Another thing I love about being a woman is that I get to do all these things IF I want to. I can work hard yet still stay home and bake or make clothes or have fun with other old fashioned style pursuits like all the crafting I've been doing lately. I love that I can be baking one day and crawling about in the mud the next, taking photos or doing some crazy activity like skydiving. I also admire the women who decide not to work, to stay at home with their children. I hope to be able to do the same one day, like I remember my mother doing for us, and even when she did go back to work, she was always there when we got home from school. I loved that and hope to do the same for my own children.
It's our responsibility to use the opportunities we have open to us nowadays and to keep working on the ones that aren't quite there yet. I hate that in some countries I've visited I've felt so restricted as a woman and unable to do things I take for granted here. I know how lucky I am not just to get to experience so many amazing places and activities but to be able to take so much for granted in day to day life. I wish all women around the world were able to do the things they want to do, be it work or play or vote or drive or in some cases just to be safe or have the freedom to choose where to go or simply what to wear*. If I were to visit my parents in Saudi Arabia now that I'm married, I'd need a letter of permission from my husband to travel without him.
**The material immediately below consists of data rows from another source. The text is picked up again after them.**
Crystal  Space group  Case  Theory  Remark  Result
Zr₄Ti₃Si₇B₅  P4̄2₁m  (201) face  ML-r2SCAN  -  surface energy γ 2.05 J m-2
La₁₇YO₂₄Cl₆  P2/m  -  ML-HSE06, on the structure from r2SCAN  -  electronic contribution to the dielectric constant 3.63
Rh₇MnAs₈  Imm2  -  ML-PBEsol  -  predicted band gap 0.00 eV
LuSi on β-Ga2O3(001)  -  -  ML-r2SCAN with HSE06 band edges  this method failed a lab check  n-type SBH -0.12 eV
Sm₈Ta₃Al₃Ga₃Co₄Ir₃  P1̄  -  ML-r2SCAN, quasi-harmonic to first order  -  average linear CTE at room temperature (r2SCAN) 9.0 ppm/K
MgAl₂Se₄  Pnma  (112) face  ML-r2SCAN+rVV10  -  ionization energy 6.19 eV
Sr₂GeSe₂S₂  P2₁/m  (102̄) face  ML-r2SCAN+rVV10  -  surface energy γ 0.46 J m-2
Sr4AgAuN  Cmcm  -  ML-PBEsol  -  shear modulus 17.5 GPa
Ra2P2S6  P31m  -  ML-HSE06 with spin-orbit coupling where it matters, over all directions  -  electron band mass 0.60 m_0
Cu2MgInS4  I-42m  (102) surface  an ML model of the study of adsorption in HSE06+D4 (starting from r2SCAN's structures)  -  ΔE_F* (HSE06+D4) 0.12 eV
bilayer In2Se5  -  -  ML-r2SCAN+rVV10  this method failed a lab check  ideal work of separation 0.317 J m-2
BaRhGa₂Ge  I4mm  (301) face  ML-r2SCAN  -  r2SCAN-calculated oxygen adsorption energy ΔE_O -1.03 eV
Ca₂SOBi₄  I4̄m2  V_{S}⁰, S-rich  ML-r2SCAN+rVV10  -  formation energy 2.49 eV
K₃Rb₃Na₂Pa₄Se₁₂  I4̄2m  -  ML-r2SCAN+rVV10  -  electron band mass 12.1 m_0
amorphous zinc germanium silicon oxide (Ge/(Zn+Ge+Si) = 0.32, Si/(Zn+Ge+Si) = 0.18)  -  -  ML-r2SCAN+rVV10  a learned potential made the glass  mass density 4.43 g cm⁻³
ZnAu₂F₈  P4/mcc  -  ML-r2SCAN  -  E_form -1.56 eV per atom
Tl₂CdSe₂  P2₁/c  V_{Se}⁰, Se-rich  ML-r2SCAN+rVV10  -  formation energy 2.16 eV
Bi₄Se₃(0001)/V₃Sn(100) stack  -  -  ML-r2SCAN+rVV10  this method failed a lab check  work of separation W_sep 2.09 J m-2
amorphous Ni50Ta39Co11  -  -  ML-r2SCAN  a learned potential made the glass  mass density 13.25 g cm⁻³
barium magnesium orthosilicate (BaMgSiO₄)  P6₃  Si–Mg antisite pair, charge: 0  ML-r2SCAN  -  total energy change on exchanging the positions of two nearby atoms 2.04 eV
a-SiCaON (26 at.% Si, 15.9 at.% Ca, 38.3 at.% O and 19.7 at.% N)  -  -  ML-r2SCAN+rVV10  a learned potential made the glass  formation energy per atom (E_form) -2.49 eV per atom
In₀.₂₅Ga₀.₇₅As₀.₃₁₂₅Sb₀.₆₈₇₅/Hg₀.₅Zn₀.₅Se₀.₃₁₂₅Te₀.₆₈₇₅ interface, coherently strained to (001)-oriented GaSb  -  -  ML-HSE06 + SOC  this method failed a lab check  valence band offset Ev(In₀.₂₅Ga₀.₇₅As₀.₃₁₂₅Sb₀.₆₈₇₅) − Ev(Hg₀.₅Zn₀.₅Se₀.₃₁₂₅Te₀.₆₈₇₅) 0.38 eV
BGGSe (BaGa₂GeSe₆)  P1  -  ML-r2SCANh  -  static dielectric constant 13.6
chromium (Cr)  Im3̄m  dilute solid solution of zinc  ML-r2SCAN  -  heat of solution with respect to the pure elemental solute 0.48 eV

I am happy to show off what I've done because I'm out there making the most of the fact that I can, due to the women who campaigned for it, enabling me to have a well paid professional career which means I can travel and do all these things. And if I decide one day to jack it all in to stay at home, I'll be proud of that too because that's the best part - the right to choose. I don't want to feel that as a woman I HAVE to do it all (oh the pressure THAT puts on us all, the same post from Anna is applicable here too!), but I love the fact I CAN if I want to, just maybe not all at the same time!
I hope my post on Any Other Woman's International Women's Day celebration is taken as I meant it, as inspiration to live life as an adventure, however you want that adventure to pan out. And although we still have lots to fight for as women to be truly seen as equally deserving of the same rights and respect as men, we should still be grateful for what we are able to do, thanks to the fabulous ladies of the past.
It seems I have gone a bit serious and this post is longer than I anticipated, I just suddenly felt the need to write more relating to my post on AOW today. Incidentally, there's an interesting looking film on BBC2 tomorrow night at 9pm about the women who went on strike for equal pay, Made in Dagenham, very timely.
*In most areas of Saudi Arabia, and particularly in Riyadh and the central part of the Kingdom, women wear a full-length black covering known as an Abaya, and cover their heads. Women who choose not to conform to this dress code face a risk of confrontation by Mutawwa and possible detention/arrest. Men should not wear shorts in public or go without a shirt.
Many areas of life in Saudi Arabia are segregated by sex to ensure that unrelated men and women have no possibility of mingling (a punishable crime). Some Mutawwa try to enforce this normally by asking for proof that a couple is married or related. Women who are arrested forsocializing with a man who is not a relative may be charged with prostitution. Some restaurants, particularly fast-food outlets, have refused to serve women who are not accompanied by a close male relative. In addition, some restaurants or cafes do not have a "family section" in which women are permitted to eat. These restrictions are not always posted. This is more common in Riyadh and the more conservative central Nejd region.
Dancing, playing music, and showing movies in public are forbidden.